Date: Mon, 31 Mar 2008 04:55:13 -0400
Reply-To: Gerhard Hellriegel <gerhard.hellriegel@T-ONLINE.DE>
Sender: "SAS(r) Discussion" <SAS-L@LISTSERV.UGA.EDU>
From: Gerhard Hellriegel <gerhard.hellriegel@T-ONLINE.DE>
Subject: Re: newbie: Missing values
There are two important problems by your calculation of means:
1. a sum of several variables is missing, if one of them is missing:
a=., b=1, c=2
s = (a+b+c)/3; is missing!
You could avoid that by using the sum-function:
s= sum(a,b,c)/3;
is not missing, but maybe not what you wanted! The result is 1, maybe 1.5
is that what you expected (=2.)
In that case you should use the MEAN-function:
m = mean(a,b,c);
By the way: PROC MEANS (or SUMMERY) is good to calculate "vertically"

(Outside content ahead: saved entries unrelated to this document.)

DFT results

compound	space group	system	theory	remark	result	measured
AuMo2C	P6_3/mmc	fixed Nb2AuC cell	r2SCAN	-	electron-phonon resistivity at 300 K 61.6 μΩ cm	-
BaO3	Aea2	at 7.5 GPa	MACE-MPA-0 (machine-learned potential)	doubtful: it relaxed to a cell whose proportions differ from the given one's by over 8%	lowest Γ-point phonon frequency excluding acoustic modes (imaginary reported as negative) 26.41 cm⁻¹	-
HgCd5S5Se	P3m1	-	GW (G0W0@r2SCAN)	-	theoretical energy band gap 1.01 eV	-
scheelite-type lutetium vanadate	-	ε_biax = -1% in the (110) plane	r2SCAN	-	static dielectric constant 15.8	-
wurtzite CdSe	P63mc	-	PBEsol	without LO-TO splitting	highest optical phonon frequency at Γ 185 cm⁻¹	-
Al2In3As5	I-4m2	-	r2SCAN	-	elastic tensor component C33 94.63 GPa; elastic tensor component C44 44.32 GPa; Poisson's ratio (Hill) 0.275; empirically predicted hardness HV 5.190 GPa; aggregate compressional wave velocity VP 4.743 km s⁻¹; speed of sound (shear waves, polycrystal) 2.643 km s⁻¹	-
K2CaH3F	Immm	-	PBEsol	-	average volume per atom 19.0 Å3/atom	-
LuZn2In	Fm-3m	-	HSE06	-	lowest Γ-point phonon frequency excluding acoustic modes (imaginary reported as negative) 107.0 cm⁻¹	-
CdRb2I3Cl	Immm	-	SevenNet-l3i5 (machine-learned potential)	-	ΔEf -1.31 eV per atom	-
zinc-blende aluminium antimonide	-	-	r2SCAN	-	mean phonon thermal conductivity κph at a temperature of 300 K 62.39 W m-1 K-1; directionally averaged lattice thermal conductivity at 300 K without isotope scattering 66.07 W m-1 K-1	thermal conductivity 0.56 W/(cm K)
disodium peroxide (NaO)	Immm	-	HSE06@PBE	-	theoretical lowest direct bandgap 4.224 eV	-
AlPt2TiSr	I-4m2	-	SCAN	doubtful: it includes the strain energy of another functional's geometry	ΔEf -1.11 eV per atom	-
RhSrO6I	P312	-	PBEsol	-	average electron effective mass 1.13 m₀	-
AuNi2Pt3	P4/mmm	at 5 GPa	SevenNet-0 (machine-learned potential)	-	lowest Γ-point phonon frequency excluding acoustic modes (imaginary reported as negative) 39.30 cm⁻¹	-
GaMn5	Cmmm	-	PBEsol	-	theoretical density 8.581 g/cm^3; average distance from each atom to its closest neighbor 2.384 Å; length of lattice vector a 3.818 Å; b-axis lattice constant 9.147 Å; c 3.817 Å; first-shell ⟨d⟩ at the Mn site 2.583 Å	-
Zr2AgCd	P4/mmm	-	HSE06	-	ΔEf -0.01 eV per atom	-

Calculated properties

- Zn4P6N12S (I-43m), -1.5% uniaxial strain along [111]: r2SCAN energy relative to the unstrained cell 2.247 meV/atom, uniaxial stress, positive in tension -3.827 GPa
- Y2Ni4AlSi3 (P-4m2), +0.8% biaxial strain in the (001) plane: PBEsol energy relative to the unstrained cell 0.991 meV/atom, mean in-plane stress, positive in tension 1.447 GPa
- Sc5Ge3 (P63/mcm), +2.4% uniaxial strain along [1-100], other dimensions held: PET-OMAD-S (machine-learned potential) energy relative to the unstrained cell 6.301 meV/atom, uniaxial stress, positive in tension 4.203 GPa
- Fe2RuSr3O9 (P-3m1), +0.5% biaxial strain in the (11-20) plane: PET-OMat-S (machine-learned potential) energy relative to the unstrained cell 0.484 meV/atom, mean in-plane stress, positive in tension 1.231 GPa
- AlIn3P2Sb2 (P3m1), -0.5% biaxial strain in the (10-10) plane: PET-OMAD-S (machine-learned potential) energy relative to the unstrained cell 0.434 meV/atom, mean in-plane stress, positive in tension -0.475 GPa
- SnInCu6 (P-6m2), +0.75% biaxial strain in the (0001) plane: PET-OMat-S (machine-learned potential) energy relative to the unstrained cell 0.856 meV/atom, mean in-plane stress, positive in tension 1.257 GPa
- LaFCl2 (P63/mmc), -1.6% biaxial strain in the (0001) plane: r²SCAN+D3(BJ) energy relative to the unstrained cell 6.798 meV/atom, mean in-plane stress, positive in tension -2.757 GPa
- AlGaP2 (P3m1), +2% biaxial strain in the (0001) plane, other dimensions held: PET-MAD-S 1.6 (machine-learned potential) energy relative to the unstrained cell 9.968 meV/atom, mean in-plane stress, positive in tension 3.754 GPa
- Zr2Sn3SSe9 (P3m1), +1.5% uniaxial strain along [11-20]: rev-vdW-DF2 energy relative to the unstrained cell 1.628 meV/atom, uniaxial stress, positive in tension 1.374 GPa
- CuRb4CsSb2 (R-3m), +2.25% shear strain between [0001] and [1-100]: PBEsol energy relative to the unstrained cell 0.126 meV/atom, shear stress 0.047 GPa
- Co3Cu (P-6m2), +1.6% biaxial strain in the (0001) plane: PET-OMat-S (machine-learned potential) energy relative to the unstrained cell 6.184 meV/atom, mean in-plane stress, positive in tension 5.376 GPa
- Pd3Si4 (C2/m), +3% biaxial strain in the (100) plane: PBEsol energy relative to the unstrained cell 18.77 meV/atom, mean in-plane stress, positive in tension 6.145 GPa
- MgZn4Se2Te3 (R3m), -2% uniaxial strain along [11-20]: MACE-MPA-0 (machine-learned potential) energy relative to the unstrained cell 1.920 meV/atom, uniaxial stress, positive in tension -1.093 GPa
- Pt3Mo (Pm-3m), -1.5% biaxial strain in the (001) plane: HSE06 (remark: doubtful) energy relative to the unstrained cell 7.176 meV/atom, mean in-plane stress, positive in tension -5.409 GPa
- Cu5Sn2S7 (C2), +2.4% biaxial strain in the (100) plane, other dimensions held: CHGNet 0.3.0 (machine-learned potential) energy relative to the unstrained cell 8.824 meV/atom, mean in-plane stress, positive in tension 2.788 GPa
- Ti3AlN (Pm-3m), +3.6% uniaxial strain along [001]: MACE-MPA-0 (machine-learned potential) energy relative to the unstrained cell 10.38 meV/atom, uniaxial stress, positive in tension 6.496 GPa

statistics. If you need them "horizontally" (=for each obs, not for the
dataset) you cannot use the PROCs.
Gerhard
On Mon, 31 Mar 2008 10:50:54 +0530, ajay ohri <ohri2007@GMAIL.COM> wrote:
>create a flag for impact of missing...
>
>if height eq . or weight eq . then flag=1 else flag=0;
>
>
>Us if condition in data step to make the changes--
>
>if height eq . then delete ; (for deleting the value)
>
>
>
>also
>
>use proc means for finding the mean and median height, weight.
>Use proc means with and without the flag condition to check the value of
>missing values.
>
>in addition you can try and replace the missing values with mean or
median.
>This depends on the assumption that both these measures (height, weight )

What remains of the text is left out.